Bespoke Investment Group:
One of the main headlines on The Drudge Report this morning is that China has overtaken Japan as the world's second biggest economy. Looking at Bloomberg numbers of equity market caps for countries, China is getting very close to second biggest as well.
As shown below, Japan's stock market capitalization is currently 7.97% of world market cap. China ranks second at 6.89%. Five years ago, Japan accounted for 10.34% of world market cap, while China accounted for just 1.10%. Back in 2005, China ranked just 17th in terms of market cap, behind countries like Saudi Arabia, Spain, Switzerland, South Korea, Taiwan, India, and the Netherlands. Now with the world's second biggest economy and third biggest stock market, it's hard to classify China as an emerging market, but it is indeed still emerging in terms of growth.
In the bottom chart we highlight the change in percent of world market cap over the last five years. As shown, China has had the biggest growth in percentage points, while the US has had the biggest fall.

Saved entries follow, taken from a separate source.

Estimates for ideal, clean interfaces

[ML-r2SCAN+rVV10] Cmcm ScSi(111)/P6_3mc BeO(10-10) (remark: this method failed a lab check: work of separation): work of separation per unit area = 0.6 J m⁻²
These calculated values have been blurred a little, so none is exact.

The E(3+/2+) - E_VBM obtained with approximate HSE06 hybrid DFT for the titanium-vacancy pair (Ti_{Mg}–V_{O}) in periclase (MgO) is 1.8 eV.
When a copper interstitial defect (Cu_{i}) in monoclinic HfO2 is treated with approximate r2SCAN meta-GGA, the E(2+/+) - E_VBM is about 1.78 eV.
For the carbon-copper pair (C_{O}–Cu_{i}) in α-Al2O3 (R-3c) (remark: C_O–Cu_i(+4) may not be converged; the host may rearrange around C_O–Cu_i(+3); a level of C_O–Cu_i may be missing), the approximate r2SCAN meta-GGA E(4+/3+) - E_VBM is 1.5 eV.
For C on Si's site next to interstitial H in beta-Si3N4 (P63/m), the E(+/-) - E_VBM at the approximate HSE06 hybrid DFT level of theory is about 3.0 eV.
Method: approximate r2SCAN meta-GGA; property: E(+/-) - E_VBM; structure: Sr on Hf's site next to interstitial H in HfZrO4 (Pc, an ordered alloy) (remark: the host may rearrange around Sr_Hf–H_i(+1)); value: 0.6 eV.
The approximate r2SCAN meta-GGA functional places the E(2+/0) - E_VBM for the arsenic-arsenic pair (As_{C}–As_{C}) in C (Fd-3m) (remark: As_C–As_C(0) has rearranged away from the named sites; the host may rearrange around As_C–As_C(0); As_C–As_C(0) may not be converged) at 1.94 eV.
For Si on Al's site next to Zr on Al's site in wurtzite AlN (P63mc) (remark: the host may rearrange around Si_Al–Zr_Al(-1)), the approximate HSE06 hybrid DFT E(0/-) - E_VBM is 4.88 eV.
The approximate HSE06 hybrid DFT data give the E(7+/5+) - E_VBM for the carbon-hafnium pair (C_{O}–Hf_{In}) in bixbyite In2O3 (Ia-3) (remark: C_O–Hf_In(+7) may not be converged; the host may rearrange around C_O–Hf_In(+5); C_O–Hf_In(+5) may not be converged) as 0.69 eV.
The value we adopt for the approximate PBE0 E(3+/2+) - E_VBM of F on O's site next to a vacancy of O in alpha-Al2O3 (R-3c) is about 3.76 eV.
The approximate PBE0 value of the E(2+/0) - E_VBM for the boron-magnesium pair (B_{Si}–Mg_{Si}) in α-quartz SiO2 (remark: the host may rearrange around B_Si–Mg_Si(+2)) is about 0.17 eV.
Within the approximate HSE06 hybrid DFT approximation, the E(+/0) - E_VBM for a rhenium substitutional on tungsten (Re_{W}) in 2H-WSe2 (remark: the donor level of Re_W is probably too deep) takes the value 1.2 eV.
The entry for S on N's site next to a vacancy of Ga in wurtzite GaN (P63mc) (remark: S_N–v_Ga can rearrange into a lower defect) records the approximate HSE06 hybrid DFT E(-/2-) - E_VBM as 1.7 eV.
For reference, the approximate HSE06 hybrid DFT E(-/3-) - E_VBM for the hafnium-oxygen pair (Hf_{La}–O_{i}) in A-La2O3 (remark: the host may rearrange around Hf_La–O_i(-3)) is about 5.70 eV.
System: Zr vacancy in HfZrO4 (Pc, an ordered alloy) (remark: v_Zr(0) can rearrange into a lower defect; the host may rearrange around v_Zr(0); the host may rearrange around v_Zr(-1); v_Zr can rearrange into a lower defect); functional: approximate PBE0; E(0/-) - E_VBM: about 1.3 eV.

Estimated by a model fitted to DFT

We ran ML-estimated HSE06 on a nearest-neighbor Mo(Hf)–Ta(Hf) pair in monoclinic HfO2 and found that its binding energy (positive if bound) for neutral pair from neutral constituents is 0.23 eV.

When a nearest-neighbor Be(In)–H(i) pair in bixbyite In2O3 [Ia-3] is calculated with surrogate HSE06, the binding energy (positive if bound) for (Be(In)-H(i)) (q = +1) formed from Be(In) (q = 0) + H(i) (q = +1) is 0.65 eV.

When Ba on Ge's site next to C on Ge's site in rutile GeO2 [P42/mnm] is calculated with ML-estimated HSE06, the binding energy (positive if bound) for (Ba(Ge)-C(Ge)) (q = -2) formed from Ba(Ge) (q = -2) + C(Ge) (q = 0) is 1.25 eV.

When a pair made of a vanadium-on-carbon substitution and a fluorine interstitial defect in 4H-SiC is calculated with estimated HSE06, the binding energy (positive if bound) for Fermi energy at the conduction band edge is 0.48 eV.

When a nearest-neighbor Sb(Si)–F(i) pair in zinc-blende Si0.5Ge0.5 [F-43m] (an ordered alloy) is calculated with ML-predicted HSE06, the binding energy (positive if bound) for (Sb(Si)-F(i)) (q = 0) formed from Sb(Si) (q = +1) + F(i) (q = -1) is 0.41 eV.

When a nearest-neighbor P(O)–Te(O) pair in sinoite (Si2N2O) is calculated with ML-predicted HSE06, the binding energy (positive if bound) for neutral pair from neutral constituents is 0.5 eV.

When a nearest-neighbor Ca(Ga)–Y(Ga) pair in wurtzite GaN is calculated with estimated HSE06, the binding energy (positive if bound) for (Ca(Ga)-Y(Ga)) (q = +1) formed from Ca(Ga) (q = +1) + Y(Ga) (q = 0) is 0.07 eV.

When Bi on Ge's site next to Zn on Ge's site in diamond-cubic Ge [Fd-3m] is calculated with surrogate HSE06, the binding energy (positive if bound) for Fermi energy at mid-gap is 0.8 eV.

Surrogate-model predictions

Cr(110) coating on CoSi(001) (FeSi type) | surrogate r2SCAN+rVV10 (remark: this method has passed no lab check, and failed one on pairs that react) | work of separation W_sep 4.1 J/m^2
Ti3O(0001) covered by ZrSi(010) | surrogate r2SCAN+rVV10 | work of separation W_sep 4.3 J/m^2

Machine-learning estimates, not calculations

surrogate HSE06 gives an extra O atom between lattice sites paired with substitutional Bi on the C site at nearest-neighbour distance in 4H-SiC a binding energy at E_F = mid-gap of 0.34 eV.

The numbers that follow are not calculations or measurements: all are machine-learned estimates of what the specified method would give. Some random noise has been added.

The short answer is that the ML-predicted r2SCAN+rVV10 relaxed interfacial work of separation for Mg(0001)/Hf-ended SrHfO3(101) (orthorhombic perovskite structure) with 5.3 atoms/nm² of N between film and substrate (remark: this method failed a lab check: a work of adhesion's change between two substrates) is 1.5 J/m².
When the Pd(111)/C-ended tungsten carbide-type WC(0001) junction incorporating C at a dose of 5.7e14 cm^-2 (remark: not checked against measurements) is treated with ML-predicted r2SCAN, the relaxed work of separation is 2.1 J/m2.
As for an interface holding Al at a dose of 6.9e14 cm^-2 between W(110) and Pd2Si(0001) (Fe2P structure) (remark: not checked against measurements), the work of separation (relaxed separated slabs minus the joined interface, per unit area, with the impurity on its preferred side) with ML-predicted r2SCAN comes out at 3.62 J/m2.
What does ML-predicted r2SCAN give for the separation energy per unit area (after relaxation, impurity kept on the side that minimizes the energy) of the Au(001)-on-MoB2(10-14) (rhombohedral MoB2 structure) interface carrying a sheet density of 2.9e14 S atoms per cm² (remark: not checked against measurements)? 0.9 J/m².
Within the ML-predicted r2SCAN approximation, the relaxed work of separation (impurity left on the energetically preferred surface) for the interface between Ag(111) and SnO2(100) (rutile structure) containing O at 7.9 atoms per nm² (remark: not checked against measurements) takes the value about 0.6 J/m2.
Note on an interface holding B at a dose of 1.2e15 cm^-2 between Rh(111) and LaPO4(010) (monazite structure) (remark: not checked against measurements): relaxed separation energy per unit area with ML-predicted r2SCAN is about 0.3 J/m².
Based on ML-predicted r2SCAN, the interfacial work of separation for a layer of In(101) on a substrate of Nb-ended aluminium diboride-type NbB2(0001) with 5.3 H atoms per square nanometre sandwiched between them (remark: not checked against measurements) is estimated at 1.7 J/m2.
For the Ru(0001)/B-type pentoxide-type Ta2O5(100) stack with 2.5 Si atoms per square nanometre between the layers (remark: not checked against measurements), ML-predicted r2SCAN gives the relaxed interfacial work of separation as 0.57 J/m².
The ML-predicted r2SCAN+rVV10 result for the relaxed work of separation (cost per unit area of detaching the film, with the impurity on the more favourable face) of a layer of Cu(111) on a substrate of corundum-type Al2O3(11-20) with a sheet density of 7.5e14 S atoms per cm² sandwiched between them (remark: this method failed a lab check: a work of adhesion's change between two substrates) is 0.6 J/m2.

Estimates for ideal, clean interfaces

Within ML-estimated r²SCAN+rVV10, trigonal La$_2$O$_3$(01$\bar{1}$1) with a tetragonal SnO$_2$(101) overlayer is found to have a W$_{sep}$ of 1.56 J m-2.
Within ML-estimated r²SCAN+rVV10, Be(0001) on top of YVO$_4$(100) (remark: this method failed a lab check: a work of adhesion's change between two substrates) is found to have a W$_{sep}$ of 0.7 J m-2.
Within ML-estimated r²SCAN+rVV10, orthorhombic perovskite NaMgF$_3$(101) with a cubic Ba$_3$SnO(100) overlayer (remark: this method failed a lab check: work of separation) is found to have a W$_{sep}$ of 1.15 J m-2.
monoclinic BaTi$_2$O$_5$(10$\bar{1}$) with a cubic ScF$_3$(110) overlayer was studied in ML-estimated r²SCAN+rVV10, where its W$_{sep}$ equals 1.34 J m-2.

Estimated by a model fitted to DFT

orthorhombic Y3TaO7(010) with an orthorhombic Ni2Ge(100) overlayer; estimated r²SCAN+rVV10 (remark: this method failed a lab check: work of separation); work of separation: 1.29 J/m²
hexagonal WS2(0001) with a rhombohedral Ba3P2O8(01-15) overlayer; estimated r²SCAN+rVV10; work of separation: 0.39 J/m²
orthorhombic Nb2C(100) with a cubic MgAu(110) overlayer; estimated r²SCAN+rVV10; work of separation: 2.44 J/m²
tetragonal TiSb2(110) with a cubic Cu(100) overlayer; estimated r²SCAN+rVV10; work of separation: 2.25 J/m²
Pm-3m MgAu(110) on P63/mcm Sc5Si3(10-10); estimated r²SCAN+rVV10; work of separation: 2.49 J/m²
rhombohedral Ti2O3(0001) with a hexagonal Ti2GaC(0001) overlayer; estimated r²SCAN+rVV10; work of separation: 3.43 J/m²
tetragonal TiAl3(112) with a tetragonal VNi3(112) overlayer; estimated r²SCAN+rVV10; work of separation: 4.29 J/m²
hexagonal PtSb(10-11) with a cubic Co2MnSi(110) overlayer; estimated r²SCAN+rVV10; work of separation: 2.74 J/m²
R3m InSe(0001) on Pnnm Bi2O2S(021); estimated r²SCAN+rVV10; work of separation: 0.26 J/m²
monoclinic Ca3WO6(10-1) with a tetragonal SnO2(100) overlayer; estimated r²SCAN+rVV10; work of separation: 2.39 J/m²
I4/mmm SrGa4(103) on Pnma BaCeO3(010); estimated r²SCAN+rVV10 (remark: this method failed a lab check: work of separation); work of separation: 1.13 J/m²
P63/mmc Mg(10-10) on P-31c Ti6O(10-10); estimated r²SCAN+rVV10; work of separation: 2.41 J/m²
monoclinic Pt6Si5(001) with a cubic CoSi(111) overlayer; estimated r²SCAN+rVV10; work of separation: 3.97 J/m²
hexagonal TaS2(0001) with a cubic LaTe(100) overlayer; estimated r²SCAN+rVV10; work of separation: 1.87 J/m²
cubic ZnS(111)B with a hexagonal V2GaC(0001) overlayer; estimated r²SCAN+rVV10 (remark: this method failed a lab check: work of separation); work of separation: 3 J/m²
Pt(001) on top of HfSi(210) (FeB structure); estimated r²SCAN+rVV10 (remark: this method has passed no lab check, and failed one on pairs that react); work of separation: 4.86 J/m²
tetragonal Cu2HgSiTe4(001) with a tetragonal BaNb4O6(001) overlayer; estimated r²SCAN+rVV10 (remark: this method failed a lab check: work of separation); work of separation: 0.97 J/m²
cubic Fe(111) with a hexagonal ScTe(10-13) overlayer; estimated r²SCAN+rVV10; work of separation: 3.06 J/m²
hexagonal Zr2InN(0001) with a cubic PrB6(111) overlayer; estimated r²SCAN+rVV10; work of separation: 3.61 J/m²
hexagonal MoN(10-10) with a cubic Co2FeGa(100) overlayer; estimated r²SCAN+rVV10; work of separation: 4.04 J/m²
P6422 TaSi2(10-11) on Pnnm CaBr2(100); estimated r²SCAN+rVV10 (remark: this method failed a lab check: work of separation); work of separation: 0.42 J/m²
orthorhombic OsP2(010) with a hexagonal Ti2AlC(0001) overlayer; estimated r²SCAN+rVV10 (remark: this method failed a lab check: work of separation); work of separation: 5.54 J/m²
cubic NaCl(100) with a hexagonal Ta2AlC(0001) overlayer; estimated r²SCAN+rVV10 (remark: this method failed a lab check: work of separation); work of separation: 0.45 J/m²
monoclinic SrGa4O7(001) with a cubic Ca3SnO(110) overlayer; estimated r²SCAN+rVV10; work of separation: 2.15 J/m²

Hong Kong, India, and Brazil have seen pretty big increases in share, while the UK, France, and Japan have all lost the most ground after the US. It will be interesting to see how things look in another five years.
It is heartening to see Malaysia's percentage jumping from 0.49% five years ago to 0.77%. That was quite a jump in terms of absolute percentage. Somehow I think that was more because of the calamities the developed markets went through rather than through "actual initiatives" undertaken by ourselves. Singapore rose from 0.63% to 1.11%, also remarkable. If we strategise better, take better care of how we allocate our resources, we should be hitting 2% by now, seriously.